Johns catches several conservative evangelicals in the error of arguing that the Lamb in Revelation is intended to call to mind the Old Testament sacrifice and blood as a means of atonement.  In summary he says this of the evangelicals: “In each of these cases, the controlling context for understanding the meaning of Christ’s death in Revelation seems to be orthodox theology, rather than the book of Revelation itself.”  (p. 134)   He goes on to caution against importing “unwarranted expiatory or sacrificial inferences” if they do not derive authentically from the text itself.   Again, “…while sacrificial images and language pervade the book of Revelation, they are used in such a way to support a message that is primarily ethical.”  The images are molded with the intent of rejecting a “scapegoating sacrificial system.”

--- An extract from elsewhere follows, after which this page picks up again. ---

polarisation, on the route where it's least, against the coercive fields along c of (111) HfO2 films with Ce, Y or Zr: 7.7 times as large on 5 values (mark 50%). This missed our marks. Films switch by nuclei and moving walls."], "members": [{"member": "Hf0.5Zr0.5O2", "r²SCAN+rVV10": 157.5, "r²SCAN": 166.5, "PBEsol": 155.4, "LDA": 158.1, "HSE06": 181.2}, {"member": "HfO2", "r²SCAN+rVV10": 170.2, "r²SCAN": 179.6, "PBEsol": 167.4, "LDA": 168.6, "HSE06": 194.5}, {"member": "ZrO2", "r²SCAN+rVV10": 141.9, "r²SCAN": 151.0, "PBEsol": 141.9, "LDA": 144.8, "HSE06": 168.1}], "agreement": {"margin": 2.0, "all methods": {"on_each_member's_sign": {"agree": 3, "disagree": 0}, "on_each_pair's_order": {"agree": 3, "disagree": 0}}, "r²SCAN against r²SCAN+rVV10": {"on_each_member's_sign": {"agree": 3, "disagree": 0}, "on_each_pair's_order": {"agree": 3, "disagree": 0}, "mean_difference": 9.17, "mean_absolute_difference_as_percent_of_the_mean_size": 5.9, "mean_absolute_difference_in_changes_between_members_as_percent_of_their_mean_size": 1.4}, "PBEsol against r²SCAN+rVV10": {"on_each_member's_sign": {"agree": 3, "disagree": 0}, "on_each_pair's_order": {"agree": 3, "disagree": 0}, "mean_difference": -1.63, "mean_absolute_difference_as_percent_of_the_mean_size": 1.0, "mean_absolute_difference_in_changes_between_members_as_percent_of_their_mean_size": 9.9}, "LDA against r²SCAN+rVV10": {"on_each_member's_sign": {"agree": 3, "disagree": 0}, "on_each_pair's_order": {"agree": 3, "disagree": 0}, "mean_difference": 0.633, "mean_absolute_difference_as_percent_of_the_mean_size": 1.1, "mean_absolute_difference_in_changes_between_members_as_percent_of_their_mean_size": 15.9}, "HSE06 against r²SCAN+rVV10": {"on_each_member's_sign": {"agree": 3, "disagree": 0}, "on_each_pair's_order": {"agree": 3, "disagree": 0}, "mean_difference": 24.7, "mean_absolute_difference_as_percent_of_the_mean_size": 15.8, "mean_absolute_difference_in_changes_between_members_as_percent_of_their_mean_size": 8.8}}}, {"quantity": "the barrier on the lowest free path found, in meV per formula unit", "methods_and_checks": ["DFT, from structures that the learned potential PET-MAD proposed. Each semilocal functional has its own relaxations, and any other method is a single point on those of r²SCAN+rVV10. A film is a bulk cell, strained from its own composition's stress-free polar phase. On a free path the rows of atoms needn't reverse in step, so its barrier depends on the cell's size. Barriers have no measured values. The nearest checks against measurements follow, for r²SCAN+rVV10. The steepest slope of a uniform reversal's energy against its polarisation, on the route where it's least, against the coercive fields along c of (111) HfO2 films with Ce, Y or Zr: 7.7 times as large on 5 values (mark 50%). This missed our marks. Films switch by nuclei and moving walls."], "members": [{"member": "Hf0.5Zr0.5O2", "r²SCAN+rVV10": 25.1, "r²SCAN": 24.8, "PBEsol": 23.7, "LDA": 20.4, "HSE06": 26.5}, {"member": "HfO2", "note": "Its own record lists a doubt.", "r²SCAN+rVV10": 32.6, "r²SCAN": 30.3, "PBEsol": 25.4, "LDA": 28.9, "HSE06": 36.5}, {"member": "ZrO2", "r²SCAN+rVV10": 13.1, "r²SCAN": 13.6, "PBEsol": 13.0, "LDA": 9.2, "HSE06": 13.6}], "agreement": {"margin": 2.0, "all methods": {"on_each_member's_sign": {"agree": 3, "disagree": 0}, "on_each_pair's_order": {"agree": 2, "disagree": 0, "too_close_to_tell": 1}}, "r²SCAN against r²SCAN+rVV10": {"on_each_member's_sign": {"agree": 3, "disagree": 0}, "on_each_pair's_order": {"agree": 3, "disagree": 0},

The conclusion of the study is that “atonement” in the classical Anselmian sense “was not important to the author of Revelation.”   “While John seems to know and accept the tradition that Jesus died for humanity’s sins, his primary understanding of Jesus’ death is that it was the ultimate victory over evil.”   “The irony is that this book, which is perhaps second only to Hebrews in the pervasiveness of cultic language and imagery, is not concerned with the proper observance of cult, except that it is the God of Israel who is to be worshiped, not the emperor.  Instead, its burden is to elicit a kind of allegiance to God that allows no compromise with Greco-Roman religion or with emperor worship. …  In short, there is a kind of spiritualization of sacrifice and of cultic terms in this book.”